◆ **WORK INSTRUCTION 1**
List the five fingerprints given in the forum thread about dataset fingerprints and caching, in the order they appear.
◆ **WORK INSTRUCTION 2**
Use the forum thread about dataset fingerprints and caching to answer these questions.
(a) According to the thread, what does it mean if the fingerprints are the same?
(b) What did the warning seen before say about the function?
(c) Before tokenizing, what are the datasets converted to and then converted back from?

◆ **PASSAGE PROVIDED**

= = = =

If the fingerprints are the same, then it means the datasets are the same.
Could you verify the fingerprints please ? This should be helpful to debug things.

However your function is random, and you said that you got a warning about the cache - it must have notified you that it used random fingerprints because of the complex nature of your function.

Can you confirm this is what the warning message said ?

1 Like

Exactly.

Of course. Here it is:

cec3c64992040ae1
dced09bea689051f
7711c97e1932d34d
d86609c29dc217a0
f1b80214a0a91cfc

But after training, I get the exact same result. It loads the exact same cache each time, just as I told you in my previous post.

I saw this warning before, and yes, it said it can’t hash my function, but now I don’t see this. There is no warning when I augment my dataset now.

1 Like

I found a solution for now. Just before tokenizing, I’m converting my datasets to pandas data frame and converting them back to datasets. By doing this, the datasets library doesn’t load the same cache each time and recognizes that my datasets are different.

new_datasets = DatasetDict({
    "train": Dataset.from_pandas(old_datasets["train"].to_pandas()),
    "validation": Dataset.from_pandas(old_datasets["validation"].to_pandas()),
    "test": Dataset.from_pandas(old_datasets["test"].to_pandas()),
})
1 Like

= = = =

◆ **DATASET**
Si 9.615 6.046 13.984
Si 1.043 7.789 14.035
Si 5.012 1.26 14.156
Si 7.437 2.096 14.476
Si 5.694 3.679 14.523
H 5.556 7.248 14.767
H 8.867 5.269 15.025
H 4.285 0.489 15.218
H 1.547 8.336 15.339
H 8.101 1.729 15.773
H 5.297 4.313 15.825

A slab (H8Ni48Si32), relaxed in rev-vdW-DF2 with the first 32 atoms held:
88
Lattice="10.2355 0 0 -0.551 10.2207 0 0 0 25" pbc="T T F"
Ni 0.311 1.679 6
Ni 7.85 4.234 6
Ni 5.154 6.789 6
Ni 2.457 9.344 6
Ni 4.737 0.949 6.646
Ni 2.041 3.504 6.646
Ni 9.58 6.059 6.646
Ni 6.883 8.614 6.646
Si 9.008 0.055 6.872
Si 6.311 2.61 6.872
Si 3.615 5.165 6.872
Si 0.918 7.72 6.872
Si 2.542 1.332 7.232
Si -0.155 3.887 7.232
Si 7.384 6.443 7.232
Si 4.687 8.998 7.232
Ni 8.507 2.226 7.459
Ni 5.81 4.782 7.459
Ni 3.114 7.337 7.459
Ni 0.417 9.892 7.459
Ni 6.777 0.401 8.104
Ni 4.081 2.956 8.104
Ni 1.384 5.511 8.104
Ni 8.923 8.067 8.104
Ni 0.762 2.154 8.508
Ni 8.3 4.709 8.508
Ni 5.604 7.264 8.508
Ni 2.907 9.819 8.508
Ni 9.268 0.329 9.154
Ni 6.571 2.884 9.154
Ni 3.874 5.439 9.154
Ni 1.178 7.994 9.154
Si 4.984 1.214 9.34
Si 2.292 3.77 9.323
Si 9.831 6.32 9.34
Si 7.138 8.883 9.416
Si 6.084 5.059 9.703
Si 3.376 7.625 9.703
Si 8.766 2.493 9.751
Si 0.669 10.165 9.75
Ni 2.785 1.607 9.973
Ni 0.107 4.145 9.973
Ni 7.643 6.712 9.992
Ni 4.942 9.271 9.992
Ni 7.279 0.823 10.571
Ni 4.514 3.492 10.583
Ni 1.896 5.973 10.583
Ni 9.317 8.591 10.571
Ni 7.856 4.282 11.024
Ni 5.112 6.746 10.956
Ni 2.505 9.352 11.024
Ni 0.256 1.62 11.088
Ni 4.69 1.02 11.628
Ni 1.991 3.452 11.623
Ni 9.653 6.016 11.628
Si 6.346 2.649 11.735
Si 0.956 7.757 11.736
Ni 6.791 8.517 11.748
Si 3.583 5.131 11.987
Si 8.394 10.209 12.197
Si 2.474 1.265 12.286
Si 10.017 3.816 12.285
Si 7.505 6.352 12.289
Si 4.591 9.114 12.289
Ni 8.458 2.208 12.475
Ni 5.794 4.835 12.545
Ni 3.168 7.323 12.545
Ni 0.402 9.842 12.476
Ni 6.748 0.427 12.993
Ni 8.95 8.038 12.993
Ni 4.026 2.975 13.051
Ni 1.406 5.458 13.051
Si 5.331 6.976 13.338
Si 2.129 3.597 13.998
Si 4.999 1.236 14.132
Si 9.852 6.336 14.132
Si 7.377 2.082 14.502
Si 5.653 3.709 14.525
Si 2.052 7.123 14.525
Si 0.333 8.755 14.502
H 5.639 7.301 14.766
H 1.405 2.836 15.08
H 4.23 0.526 15.207
H 9.185 5.529 15.208
H 7.959 1.728 15.843
H -0.05 9.317 15.844
H 5.245 4.277 15.855
H 2.641 6.745 15.855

= = = =

◆ **WORKED SOLUTION 1**
cec3c64992040ae1
dced09bea689051f
7711c97e1932d34d
d86609c29dc217a0
f1b80214a0a91cfc

◆ **WORKED SOLUTION 2**
(a) The datasets are the same.
(b) It said that the function can't be hashed.
(c) A pandas data frame.